Five Essential Relationship Skills
1. Don't make people fight for your time and attention. Quickly and easily put your focus on others. When they share something with you, be impressed, encourage them, lift them up, etc. Don't fall into any of these three categories: Know It All, Always Better Than Others, or Indifferent About Others.
2. Talk up about others not in the room. Stephen Covey says this is one of the most powerful way to build trust with people in the room. A foundation of trust is an essential building block for healthy relationships.
3. Follow-through. People who stick to commitments are always in high-demand. Learn to say yes only to those meetings, projects and commitments that you are fairly sure you can keep. I'd rather you say no to me early than no to me late.

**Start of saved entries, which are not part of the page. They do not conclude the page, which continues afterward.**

Calculated properties

CuTe, isolated sheet by r²SCAN => workfunction 4.67 eV
simple cubic Ge (Pm-3m) by PBE => theoretical density 6.055 g/cm3, mean NN distance 2.711 angstrom, a-axis length 2.711 angstrom, mean distance d_avg of the 6 nearest atoms from the Ge site 2.711 angstrom [expt.: Ge (diamond type, Fd-3m): density 5.35 g/cm³]
Sr2PbTi3O9 (P4/mmm), at 4 gigapascals by r²SCAN => a-axis length 3.895 angstrom, cell length c 11.69 angstrom, theoretical density 6.272 g/cm3, mean NN distance 2.105 angstrom, shortest Ti–neighbor distance in the first coordination shell 1.940 angstrom, longest Ti bond length in the first coordination shell 1.965 angstrom
Si5C4Ge (Cm) by PET-OMAD-S (machine-learned potential) => B_0 173 GPa
Pb2SnZrO6 (Fm-3m) by r²SCAN => average volume per atom 13.9 A^3/atom
Si7C (P-43m) by GFN1-xTB (tight binding) => DOS near E_F (about ±0.2 eV) 0.200 states/eV per atom, Voigt–Reuss–Hill shear modulus 52.25 GPa, Hill-averaged Young's modulus 134.6 GPa, single-crystal elastic constant C11 154.9 GPa, single-crystal elastic constant C12 81.26 GPa, single-crystal elastic constant C44 66.03 GPa
PbCaZr2O6 (P4/mmm) by r2SCAN+rVV10 => average volume per atom 14.0 A^3/atom
Al2SeS (P-6m2) by PET-MAD-S 1.6+D3(BJ) (machine-learned potential) => single-crystal elastic constant C44 7.77 GPa, ν_H 0.259
Ge3Si3N8 (C2) by PBE => electron effective mass 0.34 m_e
Fe3Co3Si2 (R3m), -0.5% (0001) biaxial strain by LDA => net spin moment 1.20 μB per atom [expt.: unstrained Fe1.5Co1.5Si (alloy, Fm-3m): saturation moment per atom 1.405 μB (1.8 K, SQUID magnetometry)]
half-Heusler TiCoSb (F-43m), +2.4% [110] uniaxial strain by r²SCAN => lowest zone-centre optic mode frequency (negative when imaginary) 226.2 1/cm, relative permittivity ε_r (electronic contribution, averaged over directions) 18.62, long-wavelength refractive index n_∞ averaged over polarisation directions 4.315
Re3As2S3 (P-62m) by PBE => average volume per atom 16.4 A^3/atom
8H-SiC (P63mc), -1% [1-100] uniaxial strain by PET-OMAD-S (machine-learned potential) => E_strained − E_unstrained 1.371 meV atom⁻¹, uniaxial stress (+ tensile, − compressive) -4.316 GPa
Mo2Cu (P-3m1) by MACE-MPA-0 (machine-learned potential) (remark: without LO-TO splitting) => ω_max(Γ) 216 1/cm
C16 Zr2Fe, +0.5% [100] uniaxial strain by PET-OMat-S (machine-learned potential) => average volume per atom 18.7 A^3/atom [expt.: unstrained Zr2Fe (I4/mcm): volume 19.01 Å³/atom (diffraction)]
TiVI6 (P-31m), +0.5% [0001] uniaxial strain by PBE+D3(BJ) => net spin moment 0.33 μB per atom
InGa3As3P (Amm2) by PBEsol => average volume per atom 23.4 A^3/atom
Al3NAs2 (I-4m2) by r²SCAN (remark: without LO-TO splitting) => ω_max(Γ) 514 1/cm
HfVO4 (Cmmm), on the lattice of TiVO4 by PBE => mean NN distance 1.911 angstrom, mean distance d_avg of the 6 nearest atoms from the Hf site 2.018 angstrom
Al4Sb3As (P-43m) by PBEsol => electron effective mass 0.17 m_e
In2Ga4N3As3 (P3m1) by PET-OMat-S (machine-learned potential) (remark: without LO-TO splitting) => ω_max(Γ) 622 1/cm
HfVTi2O8 (P422) by MACE-MPA-0 (machine-learned potential) (remark: without LO-TO splitting) => ω_max(Γ) 684 1/cm
SiGe (Cm) by r²SCAN => average volume per atom 21.4 A^3/atom
RhCoCuNi (C2) by PBE => calculated band gap 0.00 eV
HfSiC2 (P63mc), -1.5% (0001) biaxial strain by PBEsol => perpendicular strain ε_⊥ along the (0001) normal 1.368 %
AlYO3 (P3m1) by PBEsol => a-axis length 3.316 angstrom, cell length c 6.204 angstrom, theoretical density 4.606 g/cm3, mean NN distance 1.964 angstrom, shortest Al–neighbor distance in the first coordination shell 1.779 angstrom, longest Al bond length in the first coordination shell 1.925 angstrom [expt.: AlYO3 (orthorhombic perovskite, Pnma): density 5.35 g/cm³]
Ga5In3N8 (P3m1) by r2SCAN+SOC => electron effective mass 0.11 m_e
NiSi2 (I4/mmm) by PBEsol => E_f -0.08 eV atom⁻¹ [expt.: NiSi2 (Fm-3m): formation enthalpy -86.5 kJ/mol (298 K)]
rock-salt CdS, NaCl-type starting structure by r2SCAN+rVV10 => calculated band gap 0.72 eV [expt.: CdS (hexagonal, P63mc): band gap 2.42 eV]
CoNiSi (F-43m) by r²SCAN => net spin moment 0.68 μB per atom
CoPtNi2 (Pmmm) by SevenNet-l3i5 (machine-learned potential) (remark: without LO-TO splitting) => ω_max(Γ) 250 1/cm
geikielite (MgTiO3) (R-3) by r²SCAN (remark: without LO-TO splitting) => ω_max(Γ) 717 1/cm [expt.: highest zone-centre phonon 714 cm⁻¹ (powder, 293 K, Raman spectroscopy)]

4. Share smiles with many. Share frustrations with one. People who are great at relationships understand this principle. Look for, celebrate, cultivate and share the good spaces in life. When you have gripes, whines, complaints, etc., share them with your closest people only. That's one of the responsibilities of being a close family member or friend. We are called to be the proverbial shoulder.
5. Forgive first. This last one is the heaviest. True forgiveness is never earned. It is given freely with heroic effort. If you have someone who has broke trust with you in any way and you are waiting for them to earn your forgiveness, you will be waiting forever. Forgiveness only works truly when you decide to pay the debt for them and take that burden off your heart. It's one of the rarest and most powerful relationship acts.
You can tell the running theme here is taking personal responsibility for the condition of your relationships. This is how any great team works - each individual investing fully and personally working hard to make it great. As your relationships go, so goes your quality of life. Make them great.